▸ **Problem requirements**: Using the listing below, set down each line from the line containing "[vdW-DF-C09] IrCoCu2Al4 in" through the line containing "[MACE-MPA-0 (machine-learned potential)] Mo3TlTe3", both ends included, exactly and with nothing added.

▸ **Data for processing**:

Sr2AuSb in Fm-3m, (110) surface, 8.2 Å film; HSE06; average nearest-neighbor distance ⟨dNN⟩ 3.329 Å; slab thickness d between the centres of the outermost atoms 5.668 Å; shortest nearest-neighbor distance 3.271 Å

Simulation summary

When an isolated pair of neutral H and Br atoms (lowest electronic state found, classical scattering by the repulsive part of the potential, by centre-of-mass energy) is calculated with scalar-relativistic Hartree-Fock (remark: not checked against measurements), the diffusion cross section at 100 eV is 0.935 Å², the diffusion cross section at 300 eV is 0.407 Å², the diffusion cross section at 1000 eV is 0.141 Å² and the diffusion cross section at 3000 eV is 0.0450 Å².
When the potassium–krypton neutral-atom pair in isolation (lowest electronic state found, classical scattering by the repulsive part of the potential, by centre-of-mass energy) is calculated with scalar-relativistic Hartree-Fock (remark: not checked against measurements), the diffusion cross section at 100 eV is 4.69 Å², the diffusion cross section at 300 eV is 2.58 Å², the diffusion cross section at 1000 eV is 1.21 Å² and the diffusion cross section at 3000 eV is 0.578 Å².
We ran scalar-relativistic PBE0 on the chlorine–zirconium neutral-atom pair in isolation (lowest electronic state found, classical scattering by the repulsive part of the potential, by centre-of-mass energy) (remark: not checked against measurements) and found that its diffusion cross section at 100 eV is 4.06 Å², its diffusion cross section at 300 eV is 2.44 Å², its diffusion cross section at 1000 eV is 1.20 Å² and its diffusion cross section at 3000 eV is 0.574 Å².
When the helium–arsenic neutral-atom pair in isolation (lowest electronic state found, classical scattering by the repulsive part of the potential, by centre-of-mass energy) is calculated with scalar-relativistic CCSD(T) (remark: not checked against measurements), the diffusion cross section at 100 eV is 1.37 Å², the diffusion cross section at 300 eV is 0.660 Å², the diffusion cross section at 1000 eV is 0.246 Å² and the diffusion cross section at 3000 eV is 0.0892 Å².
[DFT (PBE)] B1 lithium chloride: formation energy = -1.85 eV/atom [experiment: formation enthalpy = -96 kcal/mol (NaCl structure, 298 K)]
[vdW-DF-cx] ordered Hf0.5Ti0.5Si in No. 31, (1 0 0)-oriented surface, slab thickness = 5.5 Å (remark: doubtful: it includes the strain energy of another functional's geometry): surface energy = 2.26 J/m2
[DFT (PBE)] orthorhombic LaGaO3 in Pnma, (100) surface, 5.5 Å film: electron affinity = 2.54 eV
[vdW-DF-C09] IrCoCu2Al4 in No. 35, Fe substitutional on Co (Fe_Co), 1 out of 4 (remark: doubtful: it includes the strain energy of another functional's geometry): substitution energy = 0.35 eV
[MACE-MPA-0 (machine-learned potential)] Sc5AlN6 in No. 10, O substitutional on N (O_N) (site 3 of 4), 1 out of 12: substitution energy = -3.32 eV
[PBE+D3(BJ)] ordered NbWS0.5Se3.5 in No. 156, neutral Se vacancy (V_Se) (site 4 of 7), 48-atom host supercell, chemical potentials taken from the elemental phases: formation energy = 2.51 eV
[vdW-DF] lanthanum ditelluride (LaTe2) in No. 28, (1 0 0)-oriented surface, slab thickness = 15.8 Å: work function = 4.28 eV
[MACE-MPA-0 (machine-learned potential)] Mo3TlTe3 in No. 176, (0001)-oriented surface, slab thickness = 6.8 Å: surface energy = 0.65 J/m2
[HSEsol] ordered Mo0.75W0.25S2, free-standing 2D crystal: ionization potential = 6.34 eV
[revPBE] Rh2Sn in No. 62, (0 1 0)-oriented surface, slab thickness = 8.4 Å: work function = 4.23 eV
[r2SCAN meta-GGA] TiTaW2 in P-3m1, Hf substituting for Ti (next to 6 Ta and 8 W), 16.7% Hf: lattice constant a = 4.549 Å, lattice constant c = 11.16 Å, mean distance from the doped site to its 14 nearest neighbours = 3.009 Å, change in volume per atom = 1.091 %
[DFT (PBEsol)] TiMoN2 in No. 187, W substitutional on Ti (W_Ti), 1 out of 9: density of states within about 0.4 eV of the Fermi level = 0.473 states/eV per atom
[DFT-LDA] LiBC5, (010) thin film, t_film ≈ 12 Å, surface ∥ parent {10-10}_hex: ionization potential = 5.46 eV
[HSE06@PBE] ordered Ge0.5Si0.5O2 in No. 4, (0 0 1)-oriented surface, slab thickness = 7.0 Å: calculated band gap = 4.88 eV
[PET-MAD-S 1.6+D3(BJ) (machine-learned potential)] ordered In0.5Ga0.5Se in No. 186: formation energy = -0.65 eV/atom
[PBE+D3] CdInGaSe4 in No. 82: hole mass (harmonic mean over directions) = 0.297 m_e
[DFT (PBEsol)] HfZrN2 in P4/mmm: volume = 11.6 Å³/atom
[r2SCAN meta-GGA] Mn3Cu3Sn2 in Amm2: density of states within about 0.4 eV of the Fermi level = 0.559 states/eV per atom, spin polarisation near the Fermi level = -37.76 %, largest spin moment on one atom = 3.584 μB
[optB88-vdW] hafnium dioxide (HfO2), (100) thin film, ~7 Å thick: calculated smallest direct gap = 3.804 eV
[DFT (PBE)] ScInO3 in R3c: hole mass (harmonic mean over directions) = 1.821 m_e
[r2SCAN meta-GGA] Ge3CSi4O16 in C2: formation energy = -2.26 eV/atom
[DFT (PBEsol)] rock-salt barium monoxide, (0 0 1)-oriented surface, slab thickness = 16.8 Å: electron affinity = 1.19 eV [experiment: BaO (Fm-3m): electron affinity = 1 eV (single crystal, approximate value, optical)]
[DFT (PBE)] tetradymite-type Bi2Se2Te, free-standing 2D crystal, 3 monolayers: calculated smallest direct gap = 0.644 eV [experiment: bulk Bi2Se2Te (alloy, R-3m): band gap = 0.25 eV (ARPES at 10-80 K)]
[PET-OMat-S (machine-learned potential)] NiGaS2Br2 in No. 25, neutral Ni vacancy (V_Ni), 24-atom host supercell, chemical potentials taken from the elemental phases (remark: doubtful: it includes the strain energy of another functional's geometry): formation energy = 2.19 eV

▸ **Task solution**:
[vdW-DF-C09] IrCoCu2Al4 in No. 35, Fe substitutional on Co (Fe_Co), 1 out of 4 (remark: doubtful: it includes the strain energy of another functional's geometry): substitution energy = 0.35 eV
[MACE-MPA-0 (machine-learned potential)] Sc5AlN6 in No. 10, O substitutional on N (O_N) (site 3 of 4), 1 out of 12: substitution energy = -3.32 eV
[PBE+D3(BJ)] ordered NbWS0.5Se3.5 in No. 156, neutral Se vacancy (V_Se) (site 4 of 7), 48-atom host supercell, chemical potentials taken from the elemental phases: formation energy = 2.51 eV
[vdW-DF] lanthanum ditelluride (LaTe2) in No. 28, (1 0 0)-oriented surface, slab thickness = 15.8 Å: work function = 4.28 eV
[MACE-MPA-0 (machine-learned potential)] Mo3TlTe3 in No. 176, (0001)-oriented surface, slab thickness = 6.8 Å: surface energy = 0.65 J/m2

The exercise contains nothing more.